After 2018 Recount, Spotlight Off Florida Election Process In 2020
There are razor-thin margins and votes still being counted in key battleground states across the country but one of those states isn’t Florida.
Memories of the 2018 recounts and 2000’s Bush v. Gore were fresh on Florida voters’ minds on election day, but votes in the state were quickly tallied with little hiccups.
A decisive Trump victory and the process by which Florida counts ballots kept the state out of national headlines.
"Florida has a lot of experience with mail ballots," said University of Central Florida political scientist Aubrey Jewett. "We've allowed mail ballots for years now and we also allow supervisors of election to start counting those mail ballots much earlier than Election Day."
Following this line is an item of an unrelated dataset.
When a Ba-on-K substitution (Ba_K) in ordered Cs2.5K0.5Bi (P-6m2) (1/4 substitution) is calculated with GGA-PBEsol, the substitution energy is -0.22 eV. When a (010) slab of Y6AsSb5 (C2/m) (thickness t = 19.3 Å) is calculated with HISS, the density of states within about 0.2 eV of the Fermi level is 0.127 states/eV per atom. We ran HISS on a S-on-N substitution (S_N) (site 1 of 3) in Ti4CrC2N3 (R3m) (1/12 substitution) and found that its largest spin moment on one atom is 2.615 μB. When a two-dimensional (2D) nanosheet of HfSeTe (P-3m1) (2 ML) is calculated with rev-vdW-DF2 (remark: doubtful), the work function is 4.99 eV. When H8CdCuO4Cl4 (P-1) is calculated with HSE06 (remark: doubtful), the calculated widest gap near the Fermi level is 3.312 eV. We ran GGA-PBEsol on a (10-10) slab of CeCuAl (P-62m) (thickness t = 5.9 Å) and found that its density of states within about 0.2 eV of the Fermi level is 3.007 states/eV per atom, its spin polarisation near the Fermi level is 66.75 % and its largest spin moment on one atom is 0.935 μB. When a (100) surface slab of CuNiO2 (~7 Å thick, indexed on the ordered crystal's axes) is calculated with GGA-PBEsol, the density of states within about 0.2 eV of the Fermi level is 0.368 states/eV per atom, the spin polarisation near the Fermi level is 31.96 % and the largest spin moment on one atom is 1.165 μB. We ran GGA-PBEsol on a (010) slab of MnP-type tungsten monophosphide (Pnma) (thickness t = 9.7 Å) and found that its density of states within about 0.2 eV of the Fermi level is 0.546 states/eV per atom. We ran HSE06 on Cu2Ni2Zn4SiGe (P2/m) and found that its calculated band gap is 0.00 eV. We ran LDA on Zn2TeSe (P4mm) and found that its calculated band gap is 0.81 eV. As measured, ZnSe0.5Te0.5 (alloy, F-43m) has a band gap of 2.3 eV. We ran optB86b-vdW on WMoCrC3 (P-6) and found that its density of states within about 0.4 eV of the Fermi level is 0.274 states/eV per atom. We ran HSE06 on Pd5Te (Cmmm) and found that its density of states within about 0.2 eV of the Fermi level is 0.456 states/eV per atom. When a neutral Sn monovacancy (V_Sn) in Rb2CdSn (Cmcm) (32 atoms per supercell) is calculated with r²SCAN (remark: doubtful: the moment doesn't fit the electron count, so bands are partly filled on this k-mesh), the net spin moment of the cell is 0.754 μB and the largest spin moment on one atom is 0.042 μB. We ran GGA-PBEsol on digallium trisulfide (Cm) and found that its lattice constant a is 15.95 Å, its lattice constant b is 3.650 Å, its lattice constant c is 8.912 Å, its density is 3.325 g/cm³, its mean distance to the nearest neighbour is 2.240 Å and its β of the conventional cell is 114.9 °. Experiment gives Ga2S3 (Cc) a density of 3.7 g/cm³. We ran GGA-PBEsol on a (001) slab of protactinium(IV) chloride (I4_1/amd) (thickness t = 11.2 Å) and found that its surface energy is 0.14 J/m². We ran rev-vdW-DF2 on Ca5MgZn2 (Fmmm) and found that its density of states within about 0.4 eV of the Fermi level is 0.976 states/eV per atom. We ran GGA-PBEsol on the (11-20) surface of BaReF6 (R-3m) (7.5 Å film) and found that its electron affinity is 3.95 eV. When Co2Ni2InSb (P-6m2) is calculated with HSE06 (remark: not the ground state), the density of states within about 0.2 eV of the Fermi level is 0.284 states/eV per atom, the spin polarisation near the Fermi level is -33.57 % and the largest spin moment on one atom is 1.818 μB. We ran HSE06 on Co substituting for Ni in Ca4Ni (R-3m) (1 in 7) and found that its density of states within about 0.4 eV of the Fermi level is 0.585 states/eV per atom. When the (001) surface of SrAg2AlSe4 (I222) (11.7 Å film) is calculated with GGA-PBEsol, the density of states within about 0.2 eV of the Fermi level is 0.280 states/eV per atom. We ran LDA on neutral antisite Si on the Ge sublattice (Si_Ge) in GeSi2 (I4_1/amd) (30-atom supercell, Ge-rich conditions) (remark: doubtful: it includes the strain energy of another functional's geometry) and found that its formation energy is -0.04 eV. When the (100) surface of SnGeO4 (I41md) (9.8 Å film) is calculated with r²SCAN (remark: doubtful: the cell isn't fully relaxed), the calculated band gap is 1.33 eV. When neutral antisite Cu on the Co sublattice (Cu_Co) in Co3Cu3S8 (R-3m) (supercell size: 28 atoms, reference: pure elements) is calculated with SOGGA (remark: doubtful: it includes the strain energy of another functional's geometry), the formation energy is 1.50 eV. We ran LDA on neutral antisite Pt on the Ir sublattice (Pt_Ir) (next to 8 Al and 2 Cu) in Ir2PtCuAl8 (P422) (supercell size: 24 atoms, reference: pure elements) (remark: doubtful: it includes the strain energy of another functional's geometry) and found that its formation energy is -0.20 eV.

A handful of states like Pennsylvania had to wait until election day to count mail-in ballots.
"That's the biggest difference -- that those other states, Pennsylvania especially has one or two million mail ballots, but state law required that they not start counting them until Election Day," said Jewett.
While Associated Press and NPR have called Florida for Trump, it’s now up to the Secretary of State to certify the official results. But Trump's margin is large enough that a recount is unlikely.
"Florida law sets the standards for when a recount would kick in. The only other way that some candidate might be able to try to get one is to file a lawsuit. But at this point, it doesn't look like that would be necessary," said Jewett.